Fairness is paying people according to how much they produce.
If I work harder, do not waste time, am more efficient, and produce more in an hour, I should be paid more.
How is that envy to reward those who are more productive?
Years ago, when I lived in the Dallas area, I took a temp job in a warehouse because I could not find a construction job.
At the end of the first day, I had loaded twice as much product on trucks as those working next to me.
I asked the boss for a raise. He said under union contract, he could not give me more than others.
The next day, after I worked about 2 hours, I set down to rest.
The boss came by and asked why I was not working,
I told him I was waiting for the others to catch up with me.
He fired me.
Hard work, esp. in a consumer driven society we have now, is not what pays... good acting, being presentable, making people feel good about your product is what pays - even if you have to lie and manipulate your customer. Look at all the people who invest in Amazon, and yet they're not even turning a profit! But the APPEARANCE... that's what people invest in, not actual work and product.

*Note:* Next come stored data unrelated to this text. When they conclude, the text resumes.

First-principles data

Task: estimate the DD-PBE0 on HSE06 geometries result for Os(i) in Si (charge +1, spin 1/2, about D2d symmetry) (remark: sensitive to the k-mesh).
Answer: net spin on all the Os atoms 0.37 electrons and net spin on all the Si atoms 0.63 electrons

According to r2SCAN, the (10-1) face of EuOsSi₂ in No. 11 has a surface energy of 1.65 J/m2.
According to r2SCAN with hybrid band edges, amorphous Lu0.9Ti0.1O1.55 on GaN (remark: a learned potential made the glass) has a hole barrier of 1.10 eV.
According to r2SCAN+rVV10, tungsten diselenide (0001) covered by strontium cyanamide (01-12), coincidence cell 2 has a work of separation of 0.352 J/m², a shortest distance across of 3.28 Å and an interface dipole of -0.409 eV.
According to r2SCAN+rVV10, Pm-3m PrHg(100) on P4/nmm NaMgAs(001) (remark: this method failed a lab check: work of separation) has a work of separation of 0.746 J/m².
According to r2SCAN+rVV10, yttrium sulfide (10-1) covered by ScPt₃(100) has a shortest distance across of 2.31 Å and an interface dipole of 1.32 eV.
According to r2SCAN+rVV10, R-3m RbTbSe2(10-11) on P-3m1 CaZn2As2(10-11), fit 2 has a work of separation of 0.573 J/m², a shortest distance across of 2.82 Å and an interface dipole of -0.900 eV.
According to HSE06+SOC, the Si₁₋ₓGeₓ (x = 0.90625)/ZnS₀.₅Se₀.₃₁₂₅Te₀.₁₈₇₅ interface, strained to GaAs (110) (remark: this method failed a lab check: barrier for electrons) has an electron barrier from the first layer into the second of 0.0715 eV.
At the r2SCAN+rVV10 level, samarium oxysulfide (0001) covered by cubic carbon(111), coincidence cell 2 shows a shortest distance across of 1.44 Å.
At the r2SCAN+rVV10 level, LuNiSb(110) covered by molybdenum phosphide (10-11) shows a shortest distance across of 2.21 Å and an interface dipole of 0.528 eV.
According to r2SCAN+rVV10, Fm-3m Pb(111) on Pmn21 Cu3AsS4(010) (remark: this method failed a lab check: work of separation) has a work of separation of 0.704 J/m².
At the r2SCAN level, the (221) face of CuBC₄N₄ in No. 215 (remark: perhaps lowered by a distortion) shows a surface energy of 0.36 J/m2.
At the r2SCAN+rVV10 level, barium orthotitanate (001) covered by indium monotelluride (100), coincidence cell 2 shows a shortest distance across of 2.09 Å and an interface dipole of 1.70 eV.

Within PBEsol+SOC, trigonal RbNaIrF6 (space group P312) (remark: doubtful) is found to have a highest spin magnetic moment among all atomic sites of 0.240 Bohr magnetons and a largest single-atom μ_orb (magnitude) of 0.434 Bohr magnetons.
Computed values

Crystal & Symmetry & System & Functional & Computed VBM–CBM gap [eV] \\
\hline
ZrTiMo$_{2}$C$_{4}$ & C2/m, No. 12 & - & v2-sregTM & 0.00 \\
(0001) Rh$_{2}$Au$_{3}$Zn$_{4}$ surface & P$\bar{3}$m1, No. 164 & 8.2 Å film & r²SCAN & 0.00 \\
Au2Ag3 & - & (100) film, about 10 Å thick, with Zn for the outermost Ag & HSE06 & 0.00 \\
BaSrSO & I-4m2 & - & HSE06 & 3.11 \\
(100) Zr$_{4}$TiIn$_{3}$ surface & I4/mmm, No. 139 & 10.8 Å film & HSE06 & 0.00 \\
(001) Ga$_{2}$Al$_{5}$N$_{7}$ surface & C2/m, No. 12 & 12.8 Å film & HSE12s & 2.99 \\
La2Ni3Si2 & C2/m & - & HSE06 & 0.00 \\
La2PdAs & Cmcm & - & rMS-RPBEl & 0.00 \\
La3InGe & Fmmm & - & HISS & 0.00 \\
V$_{2}$Ti$_{2}$O$_{7}$ & C2/m, No. 12 & - & HSE06 & 2.66 \\
(11$\bar{2}$0) AlB$_{3}$As$_{4}$ surface & R3m, No. 160 & 3.5 Å film & HSE06 & 2.23 \\
Al4NiIrRu4(110) surface & P4mm & 6.2 Å film & HSE06 & 0.00 \\
Mg2MnGaN4 & Pmn21 & (010) surface, 11.4 Å film & HSE06 & 1.59 \\
MnAg$_{2}$Au$_{6}$Cu$_{2}$ & C2/m, No. 12 & - & HSE06 & 0.00 \\
ZrRh$_{2}$ & - & film with its surfaces parallel to the (100) planes, about 11 Å thick & BEEF-vdW & 0.00 \\
Al$_2$GaInN$_4$ & #12 & (010) facet, 7.5 Å thick & HISS & 1.02 \\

* SrNiPdO₄ (space group Imma): r2SCAN+U electron mass (along c) 0.75 m_e, electron mass (along b) 0.94 m_e, electron mass (along a) 1.2 m_e
* Co7Ni9 (space group Pm-3m): DFT (r2SCAN) log moment slope with log volume 0.34, hydrostatic bulk modulus 191 GPa
* Hf4GaC2Bi (space group P-6m2): DFT (r2SCAN) states at the Fermi level per eV per atom of its element (Hf 5d) 0.34, states at the Fermi level per eV per atom of its element (Ga 4s) 0.021, states at the Fermi level per eV per atom of its element (Ga 4p) 0.12, states at the Fermi level per eV per atom of its element (C 2p) 0.040, states at the Fermi level per eV per atom of its element (Bi 6s) 0.023, states at the Fermi level per eV per atom of its element (Bi 6p) 0.37
* In(TeO₃)Br (space group P2₁/c): r2SCAN+rVV10 gap slope with pressure -5.8 meV/GPa, computed gap slope with log volume 0.22 eV, computed least direct gap slope with log volume 0.96 eV, hydrostatic bulk modulus 38.0 GPa
* RaPb4S5 (space group Immm): r2SCAN+rVV10 shifted to the HSE06 gap refractive index at 589 nm (along a) 3.89, refractive index at 589 nm (along b) 3.99, refractive index at 589 nm (along c) 3.72
* C16H20N10O8Zn (space group P-1): r2SCAN+rVV10 electrons per atom (filled shells, Zn 3d) 10, band centre from the valence band top (filled shells, Zn 3d) -3.59 eV, electrons per atom (filled shells, C 2p) 2.6, band centre from the valence band top (filled shells, C 2p) -5.13 eV, electrons per atom (filled shells, O 2p) 4.9, band centre from the valence band top (filled shells, O 2p) -3.20 eV
* Ca₄Ti₄O₁₁ (space group P1): r2SCAN+U bulk over shear modulus 1.90, longitudinal sound speed 8.27 km/s, transverse sound speed 4.60 km/s, mean sound speed 5.12 km/s, Debye temperature 667 K, minimum lattice thermal conductivity 1.9 W/(m K)
* LiAmTi₂O₆ (space group Pmc2₁): DFT (r2SCAN) electrons per atom (filled shells, Am 6d) 1.1, band centre from the valence band top (filled shells, Am 6d) -4.72 eV, electrons per atom (filled shells, Am 5f) 6.2, band centre from the valence band top (filled shells, Am 5f) -0.60 eV, electrons per atom (filled shells, Ti 3d) 2.0, band centre from the valence band top (filled shells, Ti 3d) -4.87 eV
We ran DFT (PBEsol) on α-quartz silica (+2.4% biaxial strain in the (0001) plane) (remark: without LO-TO splitting) and found that its top optical phonon is 1148 cm-1. Measurements on unstrained SiO2 (P3221) find a highest zone-centre phonon of 1157 cm⁻¹ (1.5 K, infrared reflectivity fit).

When ZrTi₂Ta₂N₅ [R3m] is calculated with AM05 (remark: doubtful: it includes the strain energy of another functional's geometry), the energy of formation is -1.70 eV/atom.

In some lines of work, this means being belittled, customers complaining, and you apologizing for things that are far removed from your responsibility (what fairness! when working means taking crap from customers for others'/their own mistakes and policies! so you can appease what OTHER people who aren't in your situation thinks is fair!). In sales, your customers may be other business owners, and again, talking up your product, being likeable is what sells it - not necessarily the WORK you put into that product.

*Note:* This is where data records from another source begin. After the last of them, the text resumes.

compound, space group, case, method, change in total supercell magnetisation on introducing a vacancy [Bohr magnetons]
orthorhombic Ca2ZnO3, "Cmc2_1, no. 36", neutral V_{Zn} defect, r2SCAN, 0.00
monoclinic CrSO4·3H2O, "Cc, no. 9", neutral V_{O} defect, r2SCAN+U, 0.00
tetragonal MgHgCd2Se4, "I-42m, no. 121", neutral V_{Cd} defect, r2SCAN+rVV10, 0.00
monoclinic MoSi2O6, "C2/c, no. 15", neutral V_{Mo} defect, r2SCAN+U, -6
monoclinic silver orthovanadate, -, neutral v_{O} defect, r2SCAN+rVV10, 0.00
triclinic LiSiF5, "P-1, no. 2", neutral V_{Si} defect, r2SCAN+rVV10, 0.00
MnRu3, P63/mmc, neutral Mn vacancy, r2SCAN, -4.08
orthorhombic BaCoN, "Pnma, no. 62", neutral V_{N} defect, r2SCAN, 0.13
hexagonal ordered In0.25Ga0.75Te, "P6_3mc, no. 186", neutral V_{Te} defect, r2SCAN+rVV10, 0.00
tetragonal Cu3Ag, "P4/nmm, no. 129", neutral V_{Cu} defect, r2SCAN, 0.00
tetragonal Ag2MgSiSe4, "I-42m, no. 121", neutral V_{Se} defect, r2SCAN+rVV10, 0.00
post-perovskite CaRhO3, -, neutral V_{O} defect, r2SCAN, 0.00
Fe13Si2, P-1, neutral Fe vacancy, r2SCAN, -1.33
monoclinic Cs2HgF, "C2/m, no. 12", neutral V_{F} defect, r2SCAN+rVV10, 0.00
Zn2Sn2SbP3, C2, neutral Zn vacancy, r2SCAN+rVV10, 0.00
Sr6YRh(BO3)6, R-3, neutral O vacancy, r2SCAN, 0.00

compound  space group  system  functional  remark  result
Y6Zn5Sn  Immm, no. 71  neutral Y vacancy (V_Y) (next to 2 Sn, 6 Y and 6 Zn), 24-atom simulation cell  PBEsol  -  density of states within about 0.4 eV of the Fermi level 0.825 states/eV per atom
Cu3VSSe3  R3m  -  LDA  -  mean electron effective mass 1.50 m_e
TiAu2(1 0 1) surface  I4/mmm, no. 139  15.8 Å thick film  SOGGA  -  density of states within about 0.2 eV of the Fermi level 0.833 states/eV per atom; spin polarisation near the Fermi level 20.00 %; largest spin moment on one atom 0.364 μB
InAl4PSb4  I-4, no. 82  -  PBEsol  -  volume 28 Å³/atom
Co12HfTiSi8  P-6m2, no. 187  -  AM05  doubtful: it includes the strain energy of another functional's geometry  formation energy -0.7 eV/atom
GaAl2P2Sb  Cm  (010) surface, 10.0 Å film  PBEsol  -  ionization energy 5.3 eV
V2TiO5  Cmcm, no. 63  -  r2SCAN+D3(BJ)-ATM  -  largest spin moment on one atom 1.597 μB
KNaTiF6  P312, no. 149  neutral Ti interstitial (Ti_i), 27-atom cell, chemical potentials of the pure elements  PBEsol  -  formation energy 1.1 eV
Compound  Symmetry  Theory  K_0 [GPa]  experiment
TaC  R-3m  r²SCAN  339  TaC (rock salt, Fm-3m): bulk modulus 283 GPa (single crystal, from measured single-crystal elastic constants)
U8NbMo2Tc  Pmmm  r2SCAN+rVV10  191  -
RuAl2  P6222  r²SCAN  184  -
Li3AgPb2Te4  P3m1  r2SCAN+rVV10  39  -
Rb2SnTe4  Pnma  r²SCAN  14  -
Sc4SbSeI4  P2/m  r²SCAN  20  -
ordered Ga0.25Al0.75P  P3m1  r2SCAN+rVV10  91  -
MgZnTe2  P3m1  r2SCAN+rVV10  44  -
MgZn3GaAsSe4  R3m  r²SCAN  62  -
ordered InAs0.5P0.5  I-42d  r2SCAN+rVV10  65  -
Na4Ca4Mn8Sn3Sb5  P4mm  r²SCAN  42  -
Hg3V2O6  P21/c  r²SCAN  32  -
Ta2Fe4InGa  P4/mmm  r²SCAN  157  -
TlPb6MnFeSi6O21  R-3  r²SCAN  51  -
CuCrS2  R-3m  r2SCAN+rVV10  87  -
KFeS2  Pbca  r²SCAN  28  -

My husband does dispatch work, he knows the machines and fixes/tunes them, and he knows how the plant works inside and out. My husband has worked hard in the same plant for 20 years.

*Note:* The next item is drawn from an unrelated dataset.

Simulation summary

Calculations on an Au_{Zn} center in La2CoZnBi [P4/mmm] (1/6 substitution) with r2SCAN yield a DOS near EF (about ±0.4 eV) of 0.376 states/eV per atom. Calculations on an As_{Nb} center in Nb2AlC MAX phase [P6_3/mmc] (1/16 substitution) with HSE12s yield a DOS near EF (about ±0.4 eV) of 0.309 states/eV per atom. With r2SCAN+D3(BJ), we obtain for a neutral V_{S} center (site 5 of 8) in TaWMo2S8 [Pm] (simulation box of 24 atoms) a DOS near EF (about ±0.4 eV) of 0.290 states/eV per atom. With BEEF-vdW, we obtain for a neutral O_{i} center in CrAu5 [Cmmm] (simulation box of 24 atoms) a DOS near EF (about ±0.4 eV) of 0.407 states/eV per atom, a DOS spin polarization near EF of -8.75 %, a total spin moment per cell of 1.503 μB and a maximum site-projected spin moment of 3.685 μB. Calculations on a Ba_{La} center in LaIr3Pt2 [P6/mmm] (1/6 substitution) with LDA (VWN) yield a DOS near EF (about ±0.4 eV) of 0.895 states/eV per atom. With vdW-DF2, we obtain for an Ag_{Ga} center in MnGa4 [Im-3m] (1/32 substitution) a DOS near EF (about ±0.4 eV) of 0.383 states/eV per atom, a total spin moment per cell of 0.000 μB and a maximum site-projected spin moment of 0.779 μB. Calculations on Cs2NaTiF6 [Fm-3m] with rMS-RPBEl yield a DOS near EF (about ±0.4 eV) of 0.420 states/eV per atom, a DOS spin polarization near EF of 100 % and a maximum site-projected spin moment of 0.925 μB. Calculations on Mo3Al2C [P4132] with OFR2 yield a DOS near EF (about ±0.4 eV) of 0.667 states/eV per atom.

But THAT is not what sells his product and THAT'S not what keeps the customers he does have. What sells his product is meeting the unreasonable demands of customers that costs him money in the form of extra trips, and competing with monopolistic companies that undercuts his prices and offers free products for x months to our customers, or customers he would want to have.
You see, HARD WORK isn't what this economy is about anymore. It is about who has the most money and the best smile. We don't produce - we consume. So it's natural then to see consuming welfare recipients, because the whole danged thing works that way.
I was addressing our attitudes, and I wasn't saying that it's fair... I mean, I worked at McDonald's - I scrubbed the floors, I scrubbed dishes, I cleaned trash cans, I keep the drink bar spotless, I swept, mobbed, I worked VERY HARD... but someone who has a nicer smile, just so bubbly, advances ahead of me even when they don't put in the elbow grease and has the same knowledge I do... because we are not driven by hard work, but by kissing butt. I went to work WHEN I WAS ON DISABILITY, all bills paid, because I wanted to be productive and do something with my time. The nurses, my doctor, everyone was impressed with my drive to be self-sufficient, because taking the bus and going to work was something no one else in that health care program would do... cos they didn't want to or couldn't. Believe me, I know about unfairness in work. But that's also why I sympathize with people not wanting to do it.
But the point of the parable is compassion seldom looks fair, anyway, and it's one reason people won't show it to others... they just don't deserve it, IT'S NOT FAIR.